NFL Notes: Rams release former Eagles QB Nick Foles

NFL Notes: Rams release former Eagles QB Nick Foles

LOS ANGELES -- The Los Angeles Rams released quarterback Nick Foles on Wednesday after failing to find a trade destination for the disgruntled veteran.

The Rams announced the move one day before their veterans report to training camp for their homecoming season in Southern California.

Foles hasn't been around the Rams since they traded up to choose California quarterback Jared Goff with the No. 1 pick in the draft this spring. The veteran skipped offseason workouts while Los Angeles attempted to trade him.

Instead, the Rams had to release a capable veteran quarterback without compensation after teams likely realized they could attempt to sign Foles as a free agent (see full story).

Panthers: Former Eagles S Coleman extended 3 years
SPARTANBURG, S.C. -- The Carolina Panthers have signed safety Kurt Coleman to a three-year contract extension through the 2019 season.

Coleman led the Panthers and finished tied for third in the NFL with career-high seven interceptions in his first season in Carolina last year. He contributed to a team that ranked sixth in the NFL in total defense and led the NFL in interceptions (24), takeaways (39) and points off turnovers (148).

The 28-year-old Coleman finished third on the team with 103 tackles. Financial details were not released Wednesday.

Coleman called the contract a blessing, saying "when you go through situations you want what's best for your family and what's best for the team, and I'm really excited. I'm fortunate to be a part of this team for three more years."

Ravens: Long signs 1-year contract pending physical
OWINGS MILLS, Md. -- The Baltimore Ravens have reached an agreement with veteran offensive lineman Jake Long on a one-year contract, pending the condition of his oft-injured right knee.

Long played in four Pro Bowls after being selected by Miami as the No. 1 overall pick in the 2008 draft.

But he played sparingly in just four games with Atlanta last year after tearing his right ACL in back-to-back seasons.

The contract won't be official until the Ravens receive more information on Long's knee. He will visit Dr. James Andrews to receive an assessment of the knee, coach John Harbaugh said Wednesday.

The Ravens are willing to sign the 31-year-old Long if they're not on the hook to pay him for the entire season if he's forced out with another knee injury.

Baltimore has been looking for another tackle since releasing Eugene Monroe last month.

Vikings: 5-time All-Pro Kevin Williams to retire
EDEN PRAIRIE, Minn. -- The Minnesota Vikings have signed five-time All-Pro defensive tackle Kevin Williams to a one-day contract so he can formally retire as a member of the team.

The Vikings announced the news Wednesday. Williams will finalize his retirement Thursday after 13 seasons, including 11 with Minnesota.

Taken with the ninth pick in the 2003 draft by the Vikings from Oklahoma State, Williams is eighth in team history with 60 sacks. His 171 regular-season starts are the most all time by a Vikings defensive tackle, and his five interceptions are tied for the most by a defensive tackle in NFL history.

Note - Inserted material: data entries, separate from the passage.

Calculated properties

## MgZn3S4 [#5]
r2SCAN results
volume: 18.0 Å³/atom

## Co3H [#194]
r2SCAN results
bulk modulus: 221 GPa

## Ti2NbAl [#225]
r2SCAN results
remark: the magnetic order is undecided
largest atomic moment: 0.17 μB
magnetisation: 0.00 T
size of the spin polarisation at Fermi level: 0.00 %
lead of parallel spins over the best other order: 0.0 meV per magnetic atom

## Fe5Pd [#123]
r2SCAN results
density: 8.57 g/cm³
energy above competing phases: 6 meV/atom
cohesive energy: 4.61 eV/atom
states at Fermi level: 0.58 per eV per atom

## TcNiSi2 [P21], (100) surface, no spin
r2SCAN results
work function: 4.71 eV

## BaNiAlSi2 [#166], compare: mixture
BEEF-vdW against the same mixture relaxed again results
energy in BEEF-vdW above the mixture of its competing phases: 6 meV per atom

## IrV2O7 [Cmmm]
r²SCAN+rVV10 results
volume: 20.6 Å³/atom

## YZrIrO6 [#2]
r2SCAN results
formation energy: -2.58 eV/atom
Simulation summary

With r²SCAN+rVV10, we obtain for (HF)3(NF3) (space group P1, #1) a formation energy from the elements of -1.22 eV/atom.
With r²SCAN, we obtain for SrPtN (space group P4/mmm) a formation energy from the elements of -0.80 eV/atom.
Calculations on Ti3NiB4 (space group Pmmm, #47) with r²SCAN yield a net magnetization of 0.00 Bohr magnetons per atom.
Calculations on Tl3(SO4)F (space group P-43m) with the Bethe-Salpeter equation (on r²SCAN's bands) yield a total oscillator strength of the lowest bright exciton of 6.59 per nm³, a lowest bright exciton oscillator strength for optimally polarised light of 6.6 per nm³, an Eb^BSE (lowest singlet exciton) of 0.509 eV and an energy offset ΔE of the lowest optically bright exciton from the lowest singlet state of 99 meV.
With HSE06, we obtain for Cs3HgAsS (space group P63mc) a theoretical E_gap of 1.81 eV.
With r²SCAN, we obtain for ThFe2B6 (space group Immm, #71) a shear modulus of 189.3 GPa and an elastic modulus of 444 GPa.
Calculations on In2SiF6 (space group P-3m1, #164) with G0W0 with spin-orbit coupling yield a theoretical E_gap of 6.48 eV.
Calculations on PbAu2(CN)4 (space group I4/mmm) with r²SCAN+rVV10 yield a lowest optical phonon frequency at Γ of 25 cm^-1 and a max. Gamma-point phonon frequency (incl. LO/TO splitting) of 2210 cm^-1.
DFT results

formula  space group  system  functional  remark  result  experiment
ZrPd$_{5}$In$_{4}$  P4/mmm  -  r2SCAN meta-GGA  -  volume 17.8 Å³ per atom  -
NbIr$_{8}$(1 1 0)  I4/mmm  17.4 Å thick layer  r2SCAN+SOC  -  density of states within about 0.2 eV of the Fermi level 0.935 states/eV per atom  -
NaLiZnSe2 (110)  C2/m  3.8 Å film  HISS  -  ionization energy 6.11 eV  -
ScAsS$_{3}$  P2$_{1}$/m  -  DFT-LDA  -  electron effective mass 0.60 electron masses  -
Hf4Co7Ge6  Im-3m  Sb substituting for Co (6-fold site), 1 in 14  HSE06 hybrid DFT  -  density of states within about 0.4 eV of the Fermi level 0.497 states/eV per atom  -
Sr$_{3}$Pd$_{8}$Au  C2/m  neutral palladium vacancy defect (6-fold site), 36-atom supercell, referenced to the pure elements  SevenNet-l3i5 (machine-learned potential)  -  formation energy 0.77 eV  -
strontium selenite  P2$_{1}$/m  -  MACE-MPA-0 (machine-learned potential)  -  volume 16.2 Å³ per atom  volume = 15.29 Å³/atom (295 K, diffraction)
VNi$_{3}$(1 0 0)  Pmmn  4.0 Å thick layer  HSE06 hybrid DFT  -  theoretical band gap 0.00 eV  -
YPd$_{2}$Sn(10-10)  P6$_{3}$/mmc  3.9 Å thick layer  r2SCAN meta-GGA  doubtful  density of states within about 0.2 eV of the Fermi level 0.560 states/eV per atom  -
TaPt3Ni  C2/c  (110) surface, 8.5 Å film  r2SCAN+rVV10  -  density of states within about 0.2 eV of the Fermi level 0.873 states/eV per atom  -
Mg2CdZnSe4  I-42m  S substituting for Se, 1 in 16  r2SCAN meta-GGA  -  lattice constant a 5.927 Å; lattice constant c 11.71 Å; mean distance from the doped site to its 4 nearest neighbours 2.471 Å; change in volume per atom -0.889 %  -
MgRh$_{3}$In$_{2}$  P4/mmm  lead incorporated on the indium sublattice, site fraction 1/8  DFT-LDA  doubtful: it includes the strain energy of another functional's geometry  substitution energy 1.23 eV  -
ferroelectric lithium niobate  R3c  arsenic incorporated on the lithium sublattice, site fraction 1/8  DFT-LDA  -  largest spin moment on one atom 0.007 μB  -
Cs2TiClBr5  I4mm  (100) surface, 3.7 Å film  DFT (PBEsol)  -  surface energy 0.11 J/m²  -
Hf$_{2}$ZrPd$_{9}$  P4/mmm  neutral interstitial hydrogen atom, 24-atom supercell, referenced to the pure elements  r2SCAN+SOC  doubtful: it includes the strain energy of another functional's geometry  formation energy 0.70 eV  -
HfGe  Cmcm  -  DFT-LDA  doubtful: it includes the strain energy of another functional's geometry  formation energy -0.72 eV per atom  -
ordered In$_{0.6}$Al$_{0.4}$P$_{0.8}$As$_{0.2}$  Imm2  -  DFT (PBEsol)  -  lowest optical phonon at the zone centre (negative if imaginary) 51.48 cm⁻¹  -
Ta$_{3}$W$_{2}$Mo$_{3}$(1 0 0)  Immm  8.0 Å thick layer  HSEsol  doubtful: it includes the strain energy of another functional's geometry  surface energy 4.01 J/m²  -
WC-type ruthenium monoboride(11-20)  -  5.7 Å thick layer  optPBE-vdW  -  work function 4.56 eV  -
MoSi2-type Au$_{2}$Al(1 0 1)  I4/mmm  12.4 Å thick layer  r2SCAN meta-GGA  -  work function 4.68 eV  -
Ti$_{4}$VN$_{4}$(0 0 1)  I4/m  6.3 Å thick layer  vdW-DF-C09  -  magnetic moment 0.06 μB per atom  -
tritin tetroxide  P2$_{1}$/c  2D form, 2-layer stack  BEEF-vdW  -  hole mass (harmonic mean over directions) 0.802 m_e  -
Cr$_{4}$Ru  -  thin (100)-oriented layer, approx. thickness: 10 Å, orientation: {210} (parent cubic basis)  HSE06 hybrid DFT  -  theoretical band gap 0.00 eV  -
CaNiIn$_{4}$(1 1 0)  Cmcm  8.5 Å thick layer  r2SCAN+rVV10  -  surface energy 1.08 J/m²  -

Calculated properties

| Crystal | Case | Method | Remark | Result |
|---|---|---|---|---|
| O vacancy near the interface of SiO$_2$ on the (0001) and (000-1) faces of 4H-SiC | 5.2 Å into the amorphous SiO2 from interface 1, the Si face, (0001), of 4H-SiC against SiO2, total charge 0, reaction: Si-Si + H2O → Si-OH + H-Si | HISS | one path at one site in one model; not checked against measurements | energy barrier from the initial state to the transition state 1.26 eV; E$_{TS}$ − E$_{FS}$ 3.53 eV; total-energy change from initial to final state -2.28 eV |
| an N dangling bond (backed by two Si) near the interface of Si3N4 on the polar faces of GaN | 1.8 Å into the amorphous Si3N4 from interface 2, the N face, (000-1), of GaN against Si3N4, total charge 0, reaction: N-H → bare N + H on a nearby anion | r2SCAN | one path at one site in one model; not checked against measurements | energy barrier from the initial state to the transition state 1.18 eV; E$_{TS}$ − E$_{FS}$ 1.10 eV; total-energy change from initial to final state 0.08 eV |
| near-interface Si dangling bond with two O and one Si back-bonds at SiO$_2$ on Si(001) (model 2) | 0.9 Å into the amorphous SiO2 from interface 1, total charge 0, reaction: Si• + H2 → Si-H + H | r²SCAN+rVV10 | one path at one site in one model; the same calculation in HSE06 missed its lab check | energy barrier from the initial state to the transition state 0.87 eV |
| unsaturated Si bond with three Si back-bonds near the SiO$_2$/Si$_{0.75}$Ge$_{0.25}$(001) interface, Si$_{0.75}$Ge$_{0.25}$ being strained to Si | 0.8 Å into the Si0.75Ge0.25 from interface 2, total charge 0, reaction: Si• + H2O → Si-OH + H | LC-ωPBE | one path at one site in one model; the bonds that change differ from those named; the released atom ends up bonded, not free; the reactants have a lower arrangement; not checked against measurements | energy barrier from the initial state to the transition state 0.91 eV; total-energy change from initial to final state -0.13 eV |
First-principles data

When tetragonal SrAu2As2 (#139) (cell parameters taken from SrPd2As2) is calculated with HSE12s, the density of states within about 0.2 eV of the Fermi level is 0.285 states/eV per atom. When tetragonal SrGa3Si (#107) is calculated with DFT-r2SCAN, the Drude plasma energy (mean over directions) is 5.171 eV, the Drude plasma energy (in the basal plane) is 6.105 eV, the Drude plasma energy (along c) is 2.379 eV, the resistivity times mean free path, ρλ (mean over directions) is 20.64 10⁻¹⁶ Ω m², the resistivity times mean free path, ρλ (in the basal plane) is 15.33 10⁻¹⁶ Ω m² and the resistivity times mean free path, ρλ (along c) is 67.20 10⁻¹⁶ Ω m². When tetragonal rutile SnO2 ((100)-plane biaxial strain: +1.5%) is calculated with DFT-HSE06, the lowest optical phonon at the zone centre (negative if imaginary) is 139.1 cm⁻¹. We ran DFT-HSE06 on orthorhombic ordered In0.25Ga0.75P0.5Sb0.5 (#38) and found that its lowest optical phonon at the zone centre (negative if imaginary) is 50.38 cm⁻¹. We ran DFT-PBEsol on rhombohedral ordered Sc0.625Al0.375N (#166) and found that its mean electron effective mass is 0.31 electron masses. We ran PET-OMAD-S (machine-learned potential) on InGaP2 (C2/m) and found that its volume is 18.3 Å³ per atom. When CsMgAgO2 (Cmme) is calculated with DFT-r2SCAN, the hole mass (harmonic mean over directions) is 0.710 m_e. When tetragonal ordered CuIn0.5Ga0.5Te2 (#82) ((110)-plane biaxial strain: +0.75%) is calculated with DFT-HSE06, the computed band gap is 1.12 eV. Experiment gives CuIn0.5Ga0.5Te2 (alloy, I-42d) a band gap of 1.27 eV (film, optical absorption). When LiTlS (P3m1) (+1.12% shear strain between [0001] and [1-100]) is calculated with DFT-PBEsol (remark: without LO-TO splitting), the highest zone-center phonon frequency is 374 cm⁻¹. When trigonal MgYAg2Si2 (#164) is calculated with PET-OMat-S (machine-learned potential), the formation energy is -0.33 eV per atom. We ran DFT-PBEsol on orthorhombic TaMoRuPt (#40) and found that its volume is 15.3 Å³ per atom. When TaMo5 (Cmmm) is calculated with HSEsol, the density of states within about 0.2 eV of the Fermi level is 0.412 states/eV per atom.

Williams played for NFC champion Seattle in 2014 and New Orleans in 2015. He was picked for six Pro Bowls.

Jets: Bernard Pierce signed; Zac Stacy waived
FLORHAM PARK, N.J. -- The New York Jets are signing running back Bernard Pierce and waiving running back Zac Stacy, who failed his physical after missing the last half of last season with a broken left ankle.

Pierce ran for just 11 yards on six carries in seven games last season with Jacksonville after spending his first three NFL seasons with Baltimore. He ran for a career-best 532 yards as a rookie with the Ravens in 2012 after being a third-round pick out of Temple.

Pierce was released by Baltimore in March 2015, when he was charged with drunken driving. He was claimed off waivers by Jacksonville the next day.

The NFL announced in May that Pierce will be suspended for the first two games of this season, likely stemming from the DUI arrest.

Stacy ran for 89 yards in eight games for the Jets last season, but he was lost for the rest of the season in November when he broke his ankle on a kickoff return.